As mentioned previously, it was in the 1800s that women became the first to don a wristwatch. In fact, the early wristwatches saw the case of the watch being attached to ladies jewellery such as the bangle to attach to the wrist. After the First World War, when men began to wear wristwatches, the world shifted its production into making more and more wristwatches as pocket watches soon went into obsolescence.
(Photo: Women working at a watch factory by Laco 1925)
At this time, watches were purely of the mechanical handwound nature. In the 1800s itself, watches went from being wound by key to being installed with a crown to set the time as well as wind the watch. The winding action is meant to wind the spring with which to power the watch as it tells time. Although the automatic watch was invented by Abraham-Louis Perrelet in the 1770s, automatic wristwatches only came about in the 1920s. Soon after, as the wristwatch went through many steps of evolution to its design and technical aspects, man found it necessary to improve the performance of these watches as well as their durability. Slowly but surely, the watch became more and more accurate until it would only deviate in timing to just a few seconds each day. Along with it, these watches would gain robustness with improvements such as water resistance, shock resistance and magnetic resistance.

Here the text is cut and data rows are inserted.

Q: What does ML-hybrid DFT (HSE06) give for melt-quenched amorphous Si$_{0.55}$Al$_{0.39}$La$_{0.06}$O$_{0.96}$N$_{0.54}$ (remark: a learned potential made the glass)?
A: The predicted band gap including tail states is 4.35 eV.

Task: estimate the ML-DFT (r2SCAN) result for melt-quenched amorphous As$_{35}$Te$_{25}$Sb$_{23}$Y$_{17}$ (remark: a learned potential made the glass).
Answer: zero-frequency dielectric constant 29.1

Q: What does ML-HSE06 + SOC give for the interface of In$_{0.5}$Al$_{0.0625}$Ga$_{0.4375}$As with GaAs$_{1-x}$Sb$_x$ (x = 0.6875), coherently strained to (001)-oriented In$_{0.2325}$Ga$_{0.7675}$As (remark: this method failed a lab check)?
A: The valence band step from GaAs$_{0.3125}$Sb$_{0.6875}$ to In$_{0.5}$Al$_{0.0625}$Ga$_{0.4375}$As is -0.68 eV.

Task: estimate the ML-DFT (r2SCAN) result for Hf$_3$MoCu$_2$ (space group Cmmm, orthorhombic).
Answer: predicted band gap 0.00 eV

Q: What does ML-DFT (r2SCAN) give for ScSe on diamond(001)?
A: The specific interfacial energy is 3.42 J m⁻².

Task: estimate the ML-DFT (r2SCAN) result for Co$_5$Al (space group P-62m, hexagonal).
Answer: predicted band gap 0.00 eV

Task: estimate the ML-r2SCAN+rVV10 result for Th2MgZrZn2O9 (space group P21/c).
Answer: hole mass 2.07 mₑ

Task: estimate the ML-DFT (r2SCAN) result for LiYMgWN4 (space group I-4).
Answer: hole mass 1.82 mₑ

Task: estimate the ML-DFT (r2SCAN) result for a V$_\text{N}^{×}$ center in CsTaN$_2$ (space group I-42d, tetragonal) (N-rich growth conditions).
Answer: E$_{form}$ 4.25 eV

Q: What does ML-r2SCAN+rVV10 give for rhombohedral AlF$_3$(10-14) with a cubic Cu$_3$Au(100) overlayer (remark: this method failed a lab check)?
A: The work of separation per unit area is 0.58 J m⁻².

Q: What does an ML model of a learned potential give for amorphous Ti56Si44 oxide?
A: The density ρ is 3.10 g/cm³.

Task: estimate the ML-DFT (r2SCAN) result for Pt3Zn on ZnSe(001).
Answer: specific interfacial energy 1.00 J m⁻²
Predictions of a model fitted to DFT for known or invented materials.

Crystal & Space group & Theory & Remark & Result \\
\hline
Ti(0001)–NiSi(210) interface & - & ML-r2SCAN+rVV10 & this method failed a lab check & interfacial work of separation 4.31 J/m^2 \\
a-Se$_{69}$As$_{21}$Te$_{10}$ & - & ML-r2SCAN+D3 & a learned potential made the glass & estimated electronic band gap ignoring tail states 1.43 eV \\
InAs–GaAs heterointerface (substrate: InAs(001)) & - & ML-HSE06 + SOC & this method failed a lab check & valence band offset of the first layer with respect to the second layer -0.31 eV \\
Sn$_{8}$TaNb$_{7}$O$_{28}$ & Cm, monoclinic & ML-r2SCAN+rVV10 & - & B$_{0}$ 68 GPa \\
Na$_{2}$InIrS$_{4}$ & R$\bar{3}$m, rhombohedral & ML-r²SCAN & - & shear modulus of elasticity 38.2 GPa \\
Fm-3m KF(100) on P4/mmm Ca3BN3(110) & - & ML-r2SCAN+rVV10 with HSE06 band edges & - & valence band offset of the film with respect to the substrate -6.46 eV \\
BaSnAs$_{2}$ (11$\bar{2}$) surface & C2/c, monoclinic & ML-r2SCAN+rVV10 & - & surface formation energy 0.58 J/m^2 \\
a-In$_{2}$O$_{3}$-Ga$_{2}$O$_{3}$-SiO$_{2}$ (16.5 mol% SiO$_{2}$ and 12.8 mol% Ga$_{2}$O$_{3}$, balance In$_{2}$O$_{3}$) & - & ML-r²SCAN & a learned potential made the glass & ε$_{s}$ 14.5 \\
Compound, Space group, Functional, Estimated band-gap energy [eV]
Ni3GaTeSe, P6_3mc, ML-r2SCAN, 0.0
Rb2Au3Si4S8, P6/mmm, ML-r2SCAN, 0.6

Lu5O12Ru2 (C2/m, #12), neutral Ru monovacancy (V_Ru), Ru-rich
functional: ML-r2SCAN
formation energy: 5.99 eV

In3NbSnTi7 (P-43m, #215), neutral Ti monovacancy (V_Ti), Ti-rich
functional: ML-r2SCAN
formation energy: 1.24 eV

CMnV2 (P63/mmc, #194), neutral Mn monovacancy (v_Mn), Mn-rich
functional: ML-r2SCAN
formation energy: 1.84 eV

Ge2K3Nb3O13 (P-62m, #189), neutral O monovacancy (V_O), O-rich
functional: ML-r2SCAN
formation energy: 3.30 eV

Ag2Al2S3Te (C2, #5), neutral Al monovacancy (V_Al), Al-rich
functional: ML-r2SCAN
formation energy: 5.05 eV

GeH2MnO6P (C2/m, #12), neutral P monovacancy (V_P), P-rich
functional: ML-r²SCAN+U
formation energy: 8.89 eV

As7Ga2La5V9 (P-4m2, #115), neutral La monovacancy (v_La), La-rich
functional: ML-r2SCAN
formation energy: 3.59 eV

Fe2Ge4Ir2V3 (Ima2, #46), neutral Ir monovacancy (v_Ir), Ir-rich
functional: ML-r2SCAN
formation energy: 1.60 eV

Rh2Si (Pnma, #62), neutral Rh monovacancy (V_Rh), Rh-rich
functional: ML-r²SCAN+rVV10
formation energy: 1.54 eV

Al9BO18SrZr (P63/m, #176), neutral B monovacancy (V_B), B-rich
functional: ML-r2SCAN
formation energy: 10.34 eV

Cr3InK4O16Si4 (P2, #3), neutral O monovacancy (V_O), O-rich
functional: ML-r²SCAN+U
formation energy: 5.24 eV

InLi4Ni (P6/mmm, #191), neutral Ni monovacancy (V_Ni), Ni-rich
functional: ML-r2SCAN
formation energy: 0.34 eV

HgZn3Se4 (P-43m), neutral Hg vacancy, Hg-rich
functional: ML-r²SCAN+rVV10
formation energy: 2.22 eV

C4H10N3O5P (P-1, #2), neutral P monovacancy (V_P), P-rich
functional: ML-r2SCAN
formation energy: 7.80 eV

PRh3O6 (R3), neutral O vacancy, O-rich
functional: ML-r²SCAN+U
formation energy: 3.35 eV

Ca3Ge2O7 (Cmc21, #36), neutral O monovacancy (V_O), O-rich
functional: ML-r2SCAN
formation energy: 4.80 eV

Na4AgCl3 (P4/mmm), neutral Cl vacancy, Cl-rich
functional: ML-r²SCAN+rVV10
formation energy: 4.30 eV

B4Ba2Ni5 (Fmmm, #69), neutral Ni monovacancy (V_Ni), Ni-rich
functional: ML-r2SCAN
formation energy: 1.61 eV

Ti2Nb2C3 (C2/m), neutral C vacancy, C-rich
functional: ML-r2SCAN
formation energy: 2.21 eV

Al3Co2Mn (P-3m1, #164), neutral Mn monovacancy (V_Mn), Mn-rich
functional: ML-r2SCAN
formation energy: 0.24 eV

MgZnSe2 (Pmn21), neutral Mg vacancy, Mg-rich
functional: ML-r²SCAN+rVV10
formation energy: 5.40 eV

HfMnZn (R-3m, #166), neutral Zn monovacancy (V_Zn), Zn-rich
functional: ML-PBEsol
formation energy: 2.18 eV

AcO8Rb3V2 (P-3m1, #164), neutral O monovacancy (v_O), O-rich
functional: ML-r2SCAN
formation energy: 5.53 eV

CuGaZr4 (I422, #97), neutral Cu monovacancy (V_Cu), Cu-rich
functional: ML-r2SCAN
formation energy: 1.42 eV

Learned estimates of DFT results for known or invented materials.

ML-r2SCAN+rVV10 predicts that amorphous SiGeOxNy (Si:Ge = 90:10, O:N = 33:67) (remark: a learned potential made the glass) has a ΔEf of -1.5 eV atom⁻¹.
ML-r2SCAN+rVV10 predicts that amorphous Sn0.69Ga0.29Zn0.02O1.835 (remark: a learned potential made the glass) has a ΔEf of -1.8 eV atom⁻¹.
ML-r2SCAN+rVV10 gives amorphous Al0.54Nb0.25Hf0.21O1.855 (remark: a learned potential made the glass) a ΔEf of -3.2 eV atom⁻¹.
ML-r2SCAN+rVV10 gives amorphous B0.27P0.31N0.2H0.22 (ρ = 2.011 g/cm³) (remark: a learned potential made the glass) a ΔEf of -0.3 eV atom⁻¹.
ML-r2SCAN+rVV10 gives amorphous Lu0.23As0.27Te0.41Se0.09 (remark: a learned potential made the glass) a ΔEf of -0.6 eV atom⁻¹.
ML-r2SCAN+rVV10 predicts that amorphous Al0.67B0.22Ge0.11O1.555 (remark: a learned potential made the glass) has a ΔEf of -2.9 eV atom⁻¹.
ML-r2SCAN+rVV10 predicts that amorphous Cr91H9 at 1.990 g/cm³ (remark: a learned potential made the glass) has a ΔEf of 0.5 eV atom⁻¹.
ML-r2SCAN+rVV10 gives amorphous BMgOxNy (B:Mg = 77:23, O:N = 70:30) (remark: a learned potential made the glass) a ΔEf of -2.1 eV atom⁻¹.
ML-r2SCAN+rVV10 predicts that In0.77Ge0.23 glass (remark: a learned potential made the glass) has a ΔEf of 0.1 eV atom⁻¹.
ML-r2SCAN+rVV10 gives amorphous Ge0.1Te0.81Se0.09 (remark: a learned potential made the glass) a ΔEf of 0.1 eV atom⁻¹.
ML-r2SCAN+rVV10 gives amorphous Si44Hf28Zr28 oxynitride with 54% N (remark: a learned potential made the glass) a ΔEf of -2.3 eV atom⁻¹.
ML-r2SCAN predicts that amorphous Ni57Ca25Al18 (remark: a learned potential made the glass) has a ΔEf of -0.2 eV atom⁻¹.
ML-r2SCAN+rVV10 predicts that amorphous Ge0.1Sb0.27Te0.45Se0.18 (remark: a learned potential made the glass) has a ΔEf of 0.0 eV atom⁻¹.
ML-r2SCAN+rVV10 gives amorphous Al0.59Si0.32P0.09O1.75 (remark: a learned potential made the glass) a ΔEf of -3.0 eV atom⁻¹.
ML-r2SCAN+rVV10 gives amorphous Sc0.52Al0.48O1.5 (remark: a learned potential made the glass) a ΔEf of -3.5 eV atom⁻¹.
ML-r2SCAN+rVV10 gives amorphous Al0.66Si0.11C0.07H0.16 (ρ = 2.292 g/cm³) (remark: a learned potential made the glass) a ΔEf of 0.1 eV atom⁻¹.
ML-r2SCAN+rVV10 gives amorphous Zr75Si25 oxide (remark: a learned potential made the glass) a ΔEf of -3.5 eV atom⁻¹.
ML-r2SCAN+rVV10 gives amorphous C-Si-H (37 at.% Si and 12 at.% H, balance C, ρ = 2.248 g/cm³) (remark: a learned potential made the glass) a ΔEf of 0.3 eV atom⁻¹.
ML-r2SCAN+rVV10 gives amorphous Hf0.59Lu0.41O1.795 (remark: a learned potential made the glass) a ΔEf of -3.8 eV atom⁻¹.
ML-r2SCAN+rVV10 gives amorphous Ta62Zr27Y11 oxide (remark: a learned potential made the glass) a ΔEf of -3.3 eV atom⁻¹.
ML-r2SCAN+rVV10 gives amorphous Zn69Ga24Ta7 oxide (remark: a learned potential made the glass) a ΔEf of -1.8 eV atom⁻¹.
ML-r2SCAN+rVV10 gives amorphous Al0.79La0.21O1.5 (remark: a learned potential made the glass) a ΔEf of -3.4 eV atom⁻¹.
ML-r2SCAN+rVV10 gives amorphous Ge0.28Si0.13Te0.49Se0.1 (remark: a learned potential made the glass) a ΔEf of 0.0 eV atom⁻¹.
ML-r2SCAN+rVV10 predicts that amorphous P0.64Al0.36O2.14 (remark: a learned potential made the glass) has a ΔEf of -2.7 eV atom⁻¹.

However, the arrival of the Quartz watch in the 1970s almost wiped out the dependence of man towards the Mechanical watch and for a few decades, the mechanical watch industry went into the doldrums until its resurgence in the 1980s. Man realized that the Watch, in all its forms, represents his achievements and ability. It is the ultimate expression of Engineering combined with Art, and should therefore, always, be held in high regard.